The San Francisco 49ers quickly moved on from Carlos Hyde and signed Jerick McKinnon to a four-year deal worth a reported $30 million. That’s big-time money for McKinnon, making him the fourth-highest-paid running back in terms of annual salary. This hefty sum also indicates the 49ers view him as a lead back.
A perennial favorite of metrics mavens from around the interwebs, McKinnon has shown flashes of fantasy potential, but never quite put it all together. His best fantasy finish came this past season when he ranked 24th among running backs in PPR scoring. With Dalvin Cook on injured reserve, McKinnon split the backfield duties with Latavius Murray. Minnesota used Murray primarily as the early-down runner with McKinnon getting passing-down duties.
That role as a receiver out of the backfield resulted in 142 catches over the last four seasons, but it also meant minimal usage as a runner in the most favorable part of the field for fantasy purposes. Of McKinnon’s 474 carries, just 53 came in the red zone and only 10 were inside the 5-yard line. By comparison, Murray had 13 carries inside the 5 and 43 red-zone totes on 216 attempts this past season.

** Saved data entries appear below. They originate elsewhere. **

Relaxed structures: InAlN2

In InAlN2, one In atom in 8 (site 2 of 2) was replaced by Zn or Cd. All runs used one cell of 32 atoms, in which the atoms and the lattice relaxed.

InAlN2 (P3m1), relaxed in r2SCAN (VASP):
{"group": "P3m1", "cell": {"a": 3.316, "c": 10.872}, "sites": [["Al", "1a", 0, 0, 0.7611], ["Al", "1b", "1/3", "2/3", 0.9838], ["In", "1a", 0, 0, 0.2352], ["In", "1b", "1/3", "2/3", 0.5118], ["N", "1a", 0, 0, 0.0333], ["N", "1a", 0, 0, 0.5897], ["N", "1b", "1/3", "2/3", 0.314], ["N", "1b", "1/3", "2/3", 0.8112]]}

Zn substituting for In (site 2 of 2) in InAlN2 (P3m1), 1 in 8, relaxed in r2SCAN (VASP):
{"group": "P3m1", "cell": {"a": 6.567, "c": 10.846}, "sites": [["Al", "1a", 0, 0, 0.2367], ["Al", "1b", "1/3", "2/3", 0.0157], ["Al", "3d", 0.3285, 0.1643, 0.0129], ["Al", "3d", 0.5009, 0.0018, 0.2371], ["In", "1b", "1/3", "2/3", 0.4869], ["In", "3d", 0.3311, 0.1656, 0.4937], ["In", "3d", 0.5002, 0.0005, 0.766], ["N", "1a", 0, 0, 0.4093], ["N", "1a", 0, 0, 0.9609], ["N", "1b", "1/3", "2/3", 0.1891], ["N", "1b", "1/3", "2/3", 0.6834], ["N", "3d", 0.0007, 0.5004, 0.966], ["N", "3d", 0.3182, 0.1591, 0.69], ["N", "3d", 0.333, 0.1665, 0.1871], ["N", "3d", 0.5016, 0.0032, 0.4103], ["Zn", "1a", 0, 0, 0.7683]]}

Zn substituting for In (site 2 of 2) in InAlN2 (P3m1), 1 in 8, relaxed in PBEsol (VASP):
{"group": "P3m1", "cell": {"a": 6.565, "c": 10.828}, "sites": [["Al", "1a", 0, 0, 0.2366], ["Al", "1b", "1/3", "2/3", 0.0149], ["Al", "3d", 0.3286, 0.1643, 0.0121], ["Al", "3d", 0.5009, 0.0018, 0.2369], ["In", "1b", "1/3", "2/3", 0.4872], ["In", "3d", 0.3311, 0.1655, 0.4943], ["In", "3d", 0.5004, 0.0007, 0.7656], ["N", "1a", 0, 0, 0.4101], ["N", "1a", 0, 0, 0.96], ["N", "1b", "1/3", "2/3", 0.1892], ["N", "1b", "1/3", "2/3", 0.6836], ["N", "3d", 0.0007, 0.5003, 0.9655], ["N", "3d", 0.3172, 0.1586, 0.6905], ["N", "3d", 0.333, 0.1665, 0.1872], ["N", "3d", 0.5017, 0.0034, 0.4111], ["Zn", "1a", 0, 0, 0.7689]]}

Cd substituting for In (site 2 of 2) in InAlN2 (P3m1), 1 in 8, relaxed in r2SCAN (VASP):
{"group": "P3m1", "cell": {"a": 6.602, "c": 10.948}, "sites": [["Al", "1a", 0, 0, 0.2355], ["Al", "1b", "1/3", "2/3", 0.0156], ["Al", "3d", 0.3317, 0.1658, 0.0172], ["Al", "3d", 0.5002, 0.0003, 0.2383], ["Cd", "1a", 0, 0, 0.7739], ["In", "1b", "1/3", "2/3", 0.4895], ["In", "3d", 0.333, 0.1665, 0.4882], ["In", "3d", 0.5005, 0.0009, 0.7657], ["N", "1a", 0, 0, 0.4076], ["N", "1a", 0, 0, 0.9773], ["N", "1b", "1/3", "2/3", 0.1876], ["N", "1b", "1/3", "2/3", 0.6857], ["N", "3d", 0.0011, 0.5005, 0.4092], ["N", "3d", 0.3357, 0.1679, 0.1893], ["N", "3d", 0.3387, 0.1693, 0.6819], ["N", "3d", 0.5001, 0.0002, 0.966]]}

Cd substituting for In (site 2 of 2) in InAlN2 (P3m1), 1 in 8, relaxed in PBEsol (VASP):
{"group": "P3m1", "cell": {"a": 6.599, "c": 10.927}, "sites": [["Al", "1a", 0, 0, 0.2352], ["Al", "1b", "1/3", "2/3", 0.0149], ["Al", "3d", 0.3319, 0.166, 0.0163], ["Al", "3d", 0.5002, 0.0003, 0.2381], ["Cd", "1a", 0, 0, 0.774], ["In", "1b", "1/3", "2/3", 0.49], ["In", "3d", 0.3329, 0.1665, 0.4888], ["In", "3d", 0.5005, 0.001, 0.7655], ["N", "1a", 0, 0, 0.4083], ["N", "1a", 0, 0, 0.9765], ["N", "1b", "1/3", "2/3", 0.1877], ["N", "1b", "1/3", "2/3", 0.6859], ["N", "3d", 0.001, 0.5005, 0.41], ["N", "3d", 0.3357, 0.1679, 0.1892], ["N", "3d", 0.3376, 0.1688, 0.6824], ["N", "3d", 0.5001, 0.0002, 0.9655]]}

So the question is how Kyle Shanahan and the 49ers will view McKinnon this upcoming season. Already in-house, San Francisco has undersized scat back Matt Breida along with 2017 preseason hype candidate Joe Williams and Tampa Bay castoff Jeremy McNichols. It’s completely fair to say McKinnon is the best of that bunch, but questions linger as to whether he can handle a full workload week in and week out in the NFL. He’s just barely topped 200 touches in each of the last two seasons and has a career-high of 159 carries.
As the lead back in San Francisco, it’s reasonable to expect and uptick from the roughly 12.5 touches per game he’s averaged over the last two seasons, but we’re unlikely to see him approach the 20-touch range. An expectation of 15 touches per game is much more reasonable. Of course, the 49ers could still address the position in next month’s draft, but McKinnon’s contract suggests he’s clearly in the driver’s seat for lead-back duties.
While it’s easy to quickly fall in love with McKinnon’s fantasy potential in San Francisco, it may be wise to pump the brakes just a bit. McKinnon doesn’t figure to see enough work nor has he been efficient enough over his career – he averages just 3.6 yards per carry over the last two seasons – to be in the RB1 conversation. He certainly has upside as a receiver, but McKinnon is best viewed as a mid-range RB2.